WASHINGTON — As the District of Columbia faces a significant drop off on speed camera tickets during FY 2014, there are questions as to what happened and why.
A Washington Post article last week suggested that poor maintenance and weather were to blame.
But sources tell WTOP that the overall impact of the winter on the drop in speed camera tickets was minimal. Some speed cameras were inaccessible during the snow, but several speed camera experts across the region pointed out that during snowstorms and the immediate aftermath, people are not speeding because of conditions.
In the Chief Financial Officer’s report in December 2014, Jeffrey S. DeWitt does not mention maintenance as an issue.
“Implementation delays of ATE (automated traffic enforcement cameras) initiatives cost the District almost $40 million in lost traffic fines revenue in FY 2014. The number of ticket issuances in FY 2014 plummeted by more than 50 percent from FY 2013 and FY 2012, averaging only 30,000 per month, compared to almost 70,000 in FY 2012 and reaching lows of just 10,000 per month in the early part of FY 2014,” writes DeWitt.
Sources tell WTOP that poor maintenance was not a factor. While DC Police do maintain the newer cameras in the city, contractor American Traffic Solutions (ATS) still own and maintain a significant portion of the cameras as well. When speed cameras in Maryland were moved back into Washington, D.C. in August 2014, it was ATS and not D.C. Police who did the work.
“These are staggering numbers and also mind-boggling figures. How can you account for that? It can’t be because of mechanical malfunctions. I don’t think that it has anything to do with the weather. Something went on here, but we may never know what it is,” says John B. Townsend II, AAA Mid-Atlantic’s manager of public and government affairs.
D.C. Police say the overall drop is because drivers aren’t speeding, or at least not by the cameras.
“As to the loss of revenue because people are complying with the law, I say ‘Hallelujah.’ That’s the very purpose of it. It’s not supposed to be a revenue raiser. It’s supposed to be an enforcement mechanism, first and foremost,” says Councilmember Mary Cheh, who chairs the Transportation and the Environment Committee.
Others point out that apps like Waze, TomTom and others alert drivers to speed cameras before approaching them. Thus, people slow down and then speed up again when they get past the camera.
“Motorists are better informed and that means governments are foolhardy if they build budgets around speed camera revenue because they always are going to drop,” says Townsend.
Another reason was the DDOT Safety Nexus study released in January 2014. While DDOT and Parsons Brinckerhoff were conducting the study, D.C. Police were not permitted to move the cameras around the city. Statistics throughout the region show that the longer speed cameras remain at one location, the less effective they are. Speed camera experts explain that people know the location, slow down or take another route.

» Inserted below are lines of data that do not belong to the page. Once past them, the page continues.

Relaxed structures from a DFT study of SiMe3(NMe2) adsorbed on bare Co(0001)

They can include metastable forms and reference structures, such as a clean host or a free molecule. Learned potentials proposed many of the starting structures, and made any amorphous part.

A slab (C5Co64H15NSi, net moment 115.6 μB), relaxed in r2SCAN+rVV10 with the first 32 atoms held:
86
Lattice="9.8533 0 0 -4.9267 8.5332 0 0 0 27" pbc="T T F"
Co 0 1.422 5
Co 2.463 1.422 5
Co 4.927 1.422 5
Co 7.39 1.422 5
Co -1.232 3.555 5
Co 1.232 3.555 5
Co 3.695 3.555 5
Co 6.158 3.555 5
Co -2.463 5.689 5
Co 0 5.689 5
Co 2.463 5.689 5
Co 4.927 5.689 5
Co -3.695 7.822 5
Co -1.232 7.822 5
Co 1.232 7.822 5
Co 3.695 7.822 5
Co 1.232 0.711 7.001
Co 3.695 0.711 7.001
Co 6.158 0.711 7.001
Co 8.622 0.711 7.001
Co 0 2.844 7.001
Co 2.463 2.844 7.001
Co 4.927 2.844 7.001
Co 7.39 2.844 7.001
Co -1.232 4.978 7.001
Co 1.232 4.978 7.001
Co 3.695 4.978 7.001
Co 6.158 4.978 7.001
Co -2.463 7.111 7.001
Co 0 7.111 7.001
Co 2.463 7.111 7.001
Co 4.927 7.111 7.001
Co 4.88 1.448 9.045
Co 7.355 1.446 9.049
Co -1.27 3.576 9.049
Co 1.191 3.585 9.05
Co 3.655 3.576 9.046
Co 4.89 5.713 9.046
Co -0.022 1.434 9.104
Co 2.393 1.432 9.109
Co 6.12 3.579 9.064
Co -2.508 5.717 9.05
Co -0.041 5.713 9.058
Co 2.424 5.711 9.059
Co -1.269 7.843 9.052
Co 1.19 7.846 9.056
Co 3.65 7.843 9.051
Co -3.737 7.876 9.11
Co 3.675 0.731 10.968
Co 6.123 0.735 10.968
Co 8.586 0.728 10.986
Co -0.03 2.867 10.982
Co 2.432 2.879 10.968
Co 4.894 2.869 10.98
Co 7.361 2.864 10.978
Co -1.267 4.994 10.975
Co 1.198 5.002 10.983
Co 3.664 4.997 10.982
Co 6.122 4.998 10.983
Co -2.489 7.121 10.977
Co -0.028 7.128 10.982
Co 2.426 7.125 10.979
Co 4.884 7.123 10.969
Co 1.196 0.731 11.342
H 7.885 0.887 13.261
H -2.403 7.306 13.316
H 3.572 0.887 13.356
H 0.083 3.468 13.365
N 1.481 0.603 13.561
H 2.651 2.38 13.61
H 5.731 7.124 13.71
C 2.726 1.33 13.898
C -3.229 7.715 13.915
H 3.5 7.915 14.011
C 8.357 0.462 14.157
C 0.07 3.119 14.405
Si 0.126 1.268 14.57
H -0.861 3.485 14.848
H 0.901 3.603 14.923
H 7.665 0.641 14.987
H 2.955 1.263 14.971
H -2.95 7.605 14.972
C 0.481 0.863 16.369
H -4.562 8.333 16.589
H 1.472 1.174 16.705
H -0.248 1.4 16.982

A slab (C5Co64H15NSi, net moment 115.5 μB), relaxed in r2SCAN+rVV10 with the first 32 atoms held:
86
Lattice="9.8533 0 0 -4.9267 8.5332 0 0 0 27" pbc="T T F"
Co 0 1.422 5
Co 2.463 1.422 5
Co 4.927 1.422 5
Co 7.39 1.422 5
Co -1.232 3.555 5
Co 1.232 3.555 5
Co 3.695 3.555 5
Co 6.158 3.555 5
Co -2.463 5.689 5
Co 0 5.689 5
Co 2.463 5.689 5
Co 4.927 5.689 5
Co -3.695 7.822 5
Co -1.232 7.822 5
Co 1.232 7.822 5
Co 3.695 7.822 5
Co 1.232 0.711 7.001
Co 3.695 0.711 7.001
Co 6.158 0.711 7.001
Co 8.622 0.711 7.001
Co 0 2.844 7.001
Co 2.463 2.844 7.001
Co 4.927 2.844 7.001
Co 7.39 2.844 7.001
Co -1.232 4.978 7.001
Co 1.232 4.978 7.001
Co 3.695 4.978 7.001
Co 6.158 4.978 7.001
Co -2.463 7.111 7.001
Co 0 7.111 7.001
Co 2.463 7.111 7.001
Co 4.927 7.111 7.001
Co 7.353 1.45 9.049
Co 1.191 3.587 9.046
Co 3.655 3.574 9.046
Co -2.508 5.716 9.05
Co 4.891 5.717 9.049
Co -1.269 7.847 9.05
Co -0.02 1.432 9.1
Co 2.393 1.43 9.115
Co 4.88 1.449 9.051
Co -1.273 3.577 9.05
Co 6.119 3.58 9.067
Co -0.044 5.714 9.057
Co 2.423 5.715 9.053
Co 1.19 7.849 9.056
Co 3.651 7.844 9.056
Co -3.741 7.872 9.105
Co 3.675 0.727 10.976
Co 6.127 0.733 10.974
Co 8.586 0.735 10.98
Co -0.039 2.876 10.965
Co 2.431 2.884 10.97
Co 4.894 2.866 10.986
Co 7.358 2.863 10.986
Co -1.267 4.999 10.985
Co 1.195 5.006 10.974
Co 3.661 4.996 10.968
Co 6.125 4.999 10.982
Co -2.492 7.123 10.968
Co -0.032 7.128 10.978
Co 2.423 7.131 10.977
Co 4.89 7.126 10.988
Co 1.196 0.732 11.332
H 3.558 0.87 13.32
H 4.371 6.628 13.261
H 8.117 1.154 13.359
H 2.281 2.85 13.353
N 1.451 0.91 13.561
H 0.527 2.825 13.605
H -2.094 7.832 13.705
C 2.782 0.367 13.915
C 1.466 2.352 13.895
H 5.938 6.322 14.017
C 4.974 6.816 14.159
C 8.418 0.985 14.399
Si 0.185 0.09 14.57
H 7.632 0.38 14.86
H 8.43 1.957 14.899
H 3.018 0.545 14.973
H 1.639 2.517 14.968
H 4.463 6.313 14.988
C 0.711 0.192 16.37
H -3.362 8.083 16.593
H 0.949 1.204 16.704
H 4.802 8.374 16.982

A slab (C5Co64H15NSi, net moment 115.5 μB), relaxed in r2SCAN+rVV10 with the first 32 atoms held:
86
Lattice="9.8533 0 0 -4.9267 8.5332 0 0 0 27" pbc="T T F"
Co 0 1.422 5
Co 2.463 1.422 5
Co 4.927 1.422 5
Co 7.39 1.422 5
Co -1.232 3.555 5
Co 1.232 3.555 5
Co 3.695 3.555 5
Co 6.158 3.555 5
Co -2.463 5.689 5
Co 0 5.689 5
Co 2.463 5.689 5
Co 4.927 5.689 5
Co -3.695 7.822 5
Co -1.232 7.822 5
Co 1.232 7.822 5
Co 3.695 7.822 5
Co 1.232 0.711 7.001
Co 3.695 0.711 7.001
Co 6.158 0.711 7.001
Co 8.622 0.711 7.001
Co 0 2.844 7.001
Co 2.463 2.844 7.001
Co 4.927 2.844 7.001
Co 7.39 2.844 7.001
Co -1.232 4.978 7.001
Co 1.232 4.978 7.001
Co 3.695 4.978 7.001
Co 6.158 4.978 7.001
Co -2.463 7.111 7.001
Co 0 7.111 7.001
Co 2.463 7.111 7.001
Co 4.927 7.111 7.001
Co 4.882 1.449 9.046
Co 7.352 1.449 9.046
Co -1.271 3.575 9.05
Co 3.654 3.574 9.045
Co -2.507 5.717 9.05
Co 4.889 5.717 9.048
Co -0.015 1.431 9.107
Co 2.394 1.43 9.11
Co 1.191 3.586 9.05
Co 6.118 3.581 9.064
Co -0.042 5.714 9.058
Co 2.422 5.713 9.056
Co -1.27 7.844 9.051
Co 1.189 7.849 9.06
Co 3.65 7.842 9.051
Co -3.739 7.868 9.107
Co 3.673 0.727 10.967
Co 6.126 0.734 10.981
Co 8.579 0.727 10.967
Co -0.037 2.877 10.975
Co 2.436 2.879 10.97
Co 4.896 2.863 10.979
Co 7.355 2.862 10.982
Co -1.269 4.998 10.975
Co 1.198 5.006 10.981
Co 3.663 4.994 10.968
Co 6.126 5.001 10.978
Co -2.494 7.132 10.983
Co -0.031 7.13 10.983
Co 2.423 7.131 10.98
Co 4.887 7.128 10.988
Co 1.198 0.729 11.341
H 0.148 2.843 13.322
H 4.706 6.427 13.264
H 2.504 2.717 13.355
H -1.889 6.943 13.354
N 1.23 1.034 13.561
H 3.352 1.181 13.605
H 8.998 1.434 13.711
C 2.475 1.762 13.896
C 0.099 1.921 13.918
H 3.665 7.636 14.024
C 4.572 7.044 14.162
C -2.196 7.1 14.395
Si -3.779 8.06 14.569
H -2.334 6.108 14.834
H -1.364 7.583 14.913
H 2.532 1.993 14.969
H 0.139 2.214 14.976
H 4.393 6.351 14.992
C 0.98 0.033 16.37
H 0 0.456 16.597
H 1.742 0.74 16.703
H -3.835 7.665 16.98

A slab (C5Co64H15NSi, net moment 115.5 μB), relaxed in r2SCAN+rVV10 with the first 32 atoms held:
86
Lattice="9.8533 0 0 -4.9267 8.5332 0 0 0 27" pbc="T T F"
Co 0 1.422 5
Co 2.463 1.422 5
Co 4.927 1.422 5
Co 7.39 1.422 5
Co -1.232 3.555 5
Co 1.232 3.555 5
Co 3.695 3.555 5
Co 6.158 3.555 5
Co -2.463 5.689 5
Co 0 5.689 5
Co 2.463 5.689 5
Co 4.927 5.689 5
Co -3.695 7.822 5
Co -1.232 7.822 5
Co 1.232 7.822 5
Co 3.695 7.822 5
Co 1.232 0.711 7.001
Co 3.695 0.711 7.001
Co 6.158 0.711 7.001
Co 8.622 0.711 7.001
Co 0 2.844 7.001
Co 2.463 2.844 7.001
Co 4.927 2.844 7.001
Co 7.39 2.844 7.001
Co -1.232 4.978 7.001
Co 1.232 4.978 7.001
Co 3.695 4.978 7.001
Co 6.158 4.978 7.001
Co -2.463 7.111 7.001
Co 0 7.111 7.001
Co 2.463 7.111 7.001
Co 4.927 7.111 7.001
Co 4.881 1.45 9.047
Co 7.355 1.449 9.05
Co -1.271 3.577 9.05
Co 1.193 3.585 9.048
Co 3.655 3.574 9.049
Co 4.891 5.715 9.048
Co -1.268 7.845 9.048
Co -0.02 1.431 9.103
Co 2.393 1.431 9.115
Co 6.119 3.581 9.067
Co -2.507 5.715 9.05
Co -0.043 5.712 9.056
Co 2.425 5.713 9.055
Co 1.191 7.847 9.054
Co 3.652 7.845 9.056
Co -3.738 7.872 9.103
Co 3.677 0.725 10.97
Co 6.124 0.733 10.968
Co 8.585 0.732 10.986
Co -0.037 2.874 10.967
Co 2.433 2.883 10.976
Co 4.894 2.866 10.986
Co 7.358 2.865 10.982
Co -1.266 4.997 10.985
Co 1.195 5.003 10.977
Co 3.664 4.999 10.974
Co 6.124 5.001 10.986
Co -2.49 7.122 10.966
Co -0.029 7.126 10.975
Co 2.427 7.126 10.977
Co 4.894 7.126 10.982
Co 1.198 0.73 11.332
H 7.906 0.473 13.26
H 3.581 0.667 13.347
H 2.459 2.737 13.319
H 5.09 6.492 13.361
N 1.481 0.871 13.561
H -2.209 7.675 13.611
H 0.731 2.858 13.696
C 2.755 0.194 13.895
C 1.644 2.3 13.912
H 8.388 1.989 14.03
C 8.357 0.905 14.162
C 5.088 6.838 14.402
Si 0.155 0.156 14.571
H 4.181 6.438 14.864
H 5.947 6.382 14.899
H 2.987 0.275 14.966
H 7.67 0.69 14.987
H 1.908 2.425 14.971
C 0.501 0.567 16.371
H 0.349 1.624 16.596
H 1.503 0.288 16.703
H 9.646 0.002 16.984

A slab (C5Co64H15NSi, net moment 103.6 μB), relaxed in rev-vdW-DF2 with the first 32 atoms held:
86
Lattice="9.8918 0 0 -4.9459 8.5665 0 0 0 27.1053" pbc="T T F"
Co 0 1.428 5.019
Co 2.473 1.428 5.019
Co 4.946 1.428 5.019
Co 7.419 1.428 5.019
Co -1.237 3.569 5.019
Co 1.237 3.569 5.019
Co 3.709 3.569 5.019
Co 6.182 3.569 5.019
Co -2.473 5.711 5.019
Co 0 5.711 5.019
Co 2.473 5.711 5.019
Co 4.946 5.711 5.019
Co -3.709 7.853 5.019
Co -1.237 7.853 5.019
Co 1.237 7.853 5.019
Co 3.709 7.853 5.019
Co 1.237 0.714 7.028
Co 3.709 0.714 7.028
Co 6.182 0.714 7.028
Co 8.656 0.714 7.028
Co 0 2.855 7.028
Co 2.473 2.855 7.028
Co 4.946 2.855 7.028
Co 7.419 2.855 7.028
Co -1.237 4.997 7.028
Co 1.237 4.997 7.028
Co 3.709 4.997 7.028
Co 6.182 4.997 7.028
Co -2.473 7.139 7.028
Co 0 7.139 7.028
Co 2.473 7.139 7.028
Co 4.946 7.139 7.028
Co 0.03 1.41 9.109
Co 2.459 1.409 9.1
Co 4.955 1.425 9.057
Co 7.433 1.425 9.061
Co -1.227 3.56 9.062
Co 1.244 3.564 9.062
Co 3.72 3.563 9.059
Co 6.193 3.564 9.066
Co -2.465 5.705 9.059
Co 0.01 5.706 9.063
Co 2.484 5.704 9.066
Co 4.957 5.705 9.059
Co -1.225 7.846 9.061
Co 1.246 7.846 9.062
Co 3.718 7.849 9.062
Co -3.7 7.874 9.101
Co 3.736 0.71 10.989
Co 6.187 0.71 10.998
Co 8.649 0.705 11.007
Co 0.005 2.866 11.007
Co 2.484 2.869 10.99
Co 4.957 2.856 11.002
Co 7.424 2.854 11.004
Co -1.23 4.992 11.002
Co 1.245 4.999 11.007
Co 3.718 4.992 11.012
Co 6.187 4.989 11.004
Co -2.455 7.119 10.994
Co 0.013 7.131 11.008
Co 2.475 7.128 11.004
Co 4.941 7.122 10.992
Co 1.239 0.712 11.266
H 3.602 0.824 13.326
H 7.972 0.77 13.28
H -0.058 3.449 13.34
H -2.442 7.29 13.299
N 1.499 0.583 13.572
H 2.712 2.341 13.631
H 5.714 7.143 13.694
C 2.769 1.277 13.899
C -3.264 7.716 13.909
C 8.416 0.448 14.24
H 3.529 7.916 14.226
C 0.077 3.132 14.39
Si 0.157 1.278 14.601
H 0.973 3.64 14.778
H -0.795 3.51 14.949
H 7.701 0.737 15.03
H 3.023 1.18 14.973
H -2.984 7.58 14.971
C 0.56 0.928 16.412
H 1.542 1.313 16.725
H -4.43 8.424 16.659
H -0.198 1.436 17.029

A slab (C5Co64H15NSi, net moment 105.9 μB), relaxed in vdW-DF2 with the first 32 atoms held:
86
Lattice="10.2031 0 0 -5.1016 8.8362 0 0 0 27.9585" pbc="T T F"
Co 0 1.472 5.178
Co 2.55 1.472 5.178
Co 5.102 1.472 5.178
Co 7.652 1.472 5.178
Co -1.276 3.681 5.178
Co 1.276 3.681 5.178
Co 3.826 3.681 5.178
Co 6.377 3.681 5.178
Co -2.55 5.891 5.178
Co 0 5.891 5.178
Co 2.55 5.891 5.178
Co 5.102 5.891 5.178
Co -3.826 8.1 5.178
Co -1.276 8.1 5.178
Co 1.276 8.1 5.178
Co 3.826 8.1 5.178
Co 1.276 0.736 7.249
Co 3.826 0.736 7.249
Co 6.377 0.736 7.249
Co 8.928 0.736 7.249
Co 0 2.945 7.249
Co 2.55 2.945 7.249
Co 5.102 2.945 7.249
Co 7.652 2.945 7.249
Co -1.276 5.155 7.249
Co 1.276 5.155 7.249
Co 3.826 5.155 7.249
Co 6.377 5.155 7.249
Co -2.55 7.363 7.249
Co 0 7.363 7.249
Co 2.55 7.363 7.249
Co 5.102 7.363 7.249
Co 0.021 1.461 9.372
Co 2.557 1.46 9.369
Co 5.116 1.466 9.355
Co 7.667 1.465 9.357
Co -1.262 3.672 9.357
Co 1.289 3.674 9.356
Co 3.841 3.673 9.356
Co 6.391 3.673 9.359
Co -2.538 5.882 9.356
Co 0.014 5.883 9.357
Co 2.565 5.882 9.358
Co 5.116 5.882 9.357
Co -3.812 8.1 9.369
Co -1.261 8.091 9.356
Co 1.289 8.091 9.357
Co 3.839 8.091 9.355
Co 1.284 0.731 11.416
Co 3.847 0.73 11.351
Co 6.387 0.73 11.357
Co 8.931 0.727 11.354
Co 0.009 2.946 11.355
Co 2.566 2.947 11.35
Co 5.114 2.941 11.359
Co 7.662 2.939 11.358
Co -1.265 5.148 11.357
Co 3.838 5.147 11.362
Co 6.387 5.146 11.359
Co 1.287 5.151 11.359
Co -2.535 7.349 11.352
Co 5.108 7.349 11.35
Co 0.014 7.356 11.359
Co 2.56 7.354 11.358
H 8.702 0.324 14.073
H 3.637 0.853 14.142
H -0.006 3.221 14.057
H -2.576 7.558 14.14
N 1.624 0.547 14.738
H 2.813 2.311 14.703
H -4.239 7.397 14.714
C 2.925 1.24 14.881
C -3.296 7.921 14.883
C 0.095 3.09 15.139
C 8.87 0.332 15.154
H 0.954 3.682 15.467
H 3.781 8.129 15.496
H 8.005 0.819 15.616
Si 0.243 1.267 15.61
H -0.797 3.521 15.605
H 3.373 1.093 15.878
H -2.911 7.641 15.878
C 0.51 1.138 17.487
H 0.605 0.097 17.81
H 1.414 1.667 17.803
H -0.333 1.574 18.031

Implementation delays also played a role, as the CFO noted in the December report. Those had to do with the blocking the box and pedestrian crosswalk cameras. Sources tell WTOP that it took longer than expected to deploy the cameras. In order to do it, DDOT and D.C. Police had to sign off on paperwork.
“The previous forecast for FY 2015 assumed a full roll-out of all new ATE equipment by the beginning of the fiscal year (Oct. 1). This has yet to occur, and it will compound the shortfall in traffic fines revenue in FY 2015,” writes DeWitt.
“Revenues in FY 2015 are lower by $78 million, recovering slightly in FY 2016. The reduced forecast is still predicated on a full implementation of all ATE initiatives by April of 2015,” he concludes.
“I’m a little disappointed that it was because of non-implementation. I would have liked it all to have been compliance with the laws,” says Cheh.
Police reported the number of pedestrian fatalities fell from 12 in 2013 to 10 in 2014. However, as WTOP has reported, pedestrian fatalities are going up overall in the region.